As a lone mother (a term I’m quickly learning to loathe) the dilemmas I face are most always to do with allowing enough time for parenting and about generating income. I’m in my last year of full-time study at university so that I can re-enter the workforce with a reasonable chance at some economic stability. I don’t necessarily shield my child from the problems I face, but it makes me keenly aware of the socio-emotional influences around her and the effects they could have on the development of an authentic personal response. It also makes me aware of how significant the childcare setting is to not only the care and wellbeing of my child but as a support mechanism for me. It was one moment in particular that made me realise how important it is to recognise and build the partnership between parents and educators.

It’s important to me that my child feels capable and worthy and I care about what messages of approval she is being given by others, even other children. It’s in the small interactions where big issues come to light.

‘Why doesn’t she have a father?’, a little girl at our child care centre wanted to know. Naturally, you would say that every child has a right to ask questions. And I would agree. What answer would you have me give this little girl? The answer I gave was that our family was just the two of us, and we talk to grandma on the phone. Then another little friend assured that if my child prayed to Jesus he would bring us a daddy for Christmas! It was in this moment that I realised that the father-centric family structure is still seen as the model of normality. I didn’t want my child to be defined as fatherless. I needed to talk.

So I approached the staff at our childcare centre, and where I wouldn’t normally talk about my personal life, I found myself doing just that.

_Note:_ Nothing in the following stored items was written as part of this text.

Computed values

Formula; Symmetry; System; Theory; Remark; Result; observed
As2 Rb2 Sn1; No. 72; tellurium replacing arsenic, 1 in 12; HSE06; -; substitutional energy -0.1 eV; -
Li1 N3; No. 166; -; HSE06; -; "calculated largest gap near E_F 4.910 eV; calculated energy separation between the highest filled and lowest empty states 4.910 eV"; -
Al1 Fe5; No. 123; -; PBEsol; -; "mean density of states in a window of roughly ±0.4 eV centred on E_F 1.164 states/eV per atom; spin polarisation in the vicinity of the Fermi level 20.65 %; maximum site-projected spin moment 2.206 Bohr magnetons"; -
Te; P212121; -; WC; -; calculated VBM–CBM gap 0.4 eV; Te (trigonal, P3121): band gap = 0.32 eV (quoted from earlier literature)
Al1 Ga1 Mg1 S1 Se2 Te1; No. 1; -; PET-OMat-S (machine-learned potential); -; "aggregate shear-wave velocity V_S 2.182 km s⁻¹; Debye temperature from elastic wave velocities 240.4 K"; -
Mn1 Ti1 W2; No. 129; (100) surface, 4.3 Å film; PBEsol+DMFT; -; "maximum long-time d-shell magnetic moment in the paramagnetic phase 2.379 Bohr magnetons; maximum instantaneous local moment of a d shell 2.962 Bohr magnetons"; -
Li1 O3 Sb1; No. 167; (11-20) surface, 5.2 Å film; PBEsol; -; ionization potential (IP) 7.1 eV; -
Ga12 S2 Sb6 Sn3 Te1; No. 42; -; r2SCAN; -; "isotropic shear modulus μ (Hill approximation) 30.03 GPa; Young's modulus (Voigt–Reuss–Hill average) 74.84 GPa; Γ-point frequency of the computational cell's topmost phonon branch 254.7 cm-1; mixing energy relative to Ga4SnSb2Te and Ga4SnSb2S in the Fmm2 structure -4.867 meV per atom; ν_VRH 0.246; longitudinal sound velocity v_l (polycrystalline) 4.117 km s⁻¹"; -
Cl15 Co1 Zr6; No. 229; neutral copper interstitial, 44-atom cell; DD-RSH-CAM; -; net spin magnetization integrated over the cell 1 Bohr magnetons; -
Rh1 S4 Sb3 Se4; No. 12; -; SevenNet-0 (machine-learned potential); doubtful: it includes the strain energy of another functional's geometry; mixing energy relative to RhSb3S8 and RhSb3Se8 in the R-3m structure 2.395 meV per atom; -
LaTlI; P-3m1; sheet, 1 layer; HSEsol; -; CBM depth below vacuum 3.6 eV; -
Ag1 Au4 Nb1; No. 123; (110) surface, 6.1 Å film; PBEsol; -; work function Φ 4.7 eV; -
B1 W1; No. 15; chlorine replacing boron, 1 in 14; PBEsol; -; substitutional energy 6.5 eV; -
C3 Nb2 Zr1; No. 71; (010) surface, 9.0 Å film; PBEsol; -; mean density of states in a window of roughly ±0.2 eV centred on E_F 0.245 states/eV per atom; -
Ni3 O8 V2; No. 64; aluminum replacing vanadium, 1 in 4; SOGGA; -; "net spin magnetization integrated over the cell 9.999 Bohr magnetons; maximum site-projected spin moment 1.460 Bohr magnetons"; -
Al1 C2 Ta1 Ti2; No. 164; cadmium replacing aluminum, 25% Cd; SCAN; -; mean density of states in a window of roughly ±0.4 eV centred on E_F 0.358 states/eV per atom; -
C1 Ru2 Y1 Zn2; No. 123; neutral interstitial zinc, 24-atom cell, from the pure elements; r²SCAN+D3(BJ)-ATM+SOC; -; formation energy E_f 2.5 eV; -
Pt1 Zn3; No. 59; palladium replacing platinum, 1 in 8; r2SCAN; -; "a 4.368 Å; lattice constant b 5.327 Å; c-axis lattice parameter 4.817 Å; mean dopant–neighbour distance over the 12 closest atoms 2.696 Å; volume change per atom -0.174 %"; -
Ni8 Ti1 Zr3; No. 71; -; r2SCAN; -; "density 7.989 g/cm^3; mean nearest-neighbor separation 2.562 Å; a 4.520 Å; lattice constant b 8.032 Å; c-axis lattice parameter 9.059 Å; Ti–neighbour distance averaged over the 10 closest atoms 2.591 Å"; -
WC-type MoN; -; scandium replacing molybdenum, 12.5% Sc; MS-B86bl; -; mean density of states in a window of roughly ±0.4 eV centred on E_F 0.437 states/eV per atom; -
Hf2 N5 Ti2 V1; No. 166; -; BEEF-vdW; -; mean density of states in a window of roughly ±0.4 eV centred on E_F 0.493 states/eV per atom; -
C1 Hf1 Te1 Zr1; No. 164; titanium replacing hafnium, 1 in 8; PBEsol; -; mean density of states in a window of roughly ±0.4 eV centred on E_F 0.269 states/eV per atom; -
ideal beta-cristobalite SiO2; -; -; PBEsol; -; average electron effective mass 0.59 mₑ; SiO2 (amorphous): electron mass = 0.5 m_e (film, tunnelling effective mass, thermally grown thin oxide, Fowler-Nordheim tunnelling)
HgZnS2; Pna21; -; PBEsol; -; calculated VBM–CBM gap 0.6 eV; -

I believe truly that the quality of family relationships is more important than how that family is formed. While it sounds like an obvious statement, the lines of communication between parents and educators can keep this understanding of the complexities of family surrounding each child to the fore. I also want to draw attention to the positive experience I had in building collaboration around my child’s learning with the educators at Wiradjuri Childcare Centre, at the University of Canberra, through our discussion around this important aspect of my child’s life.

Julie McElhone
Parent

Every Child magazine – vol. 18 no. 2, 2012.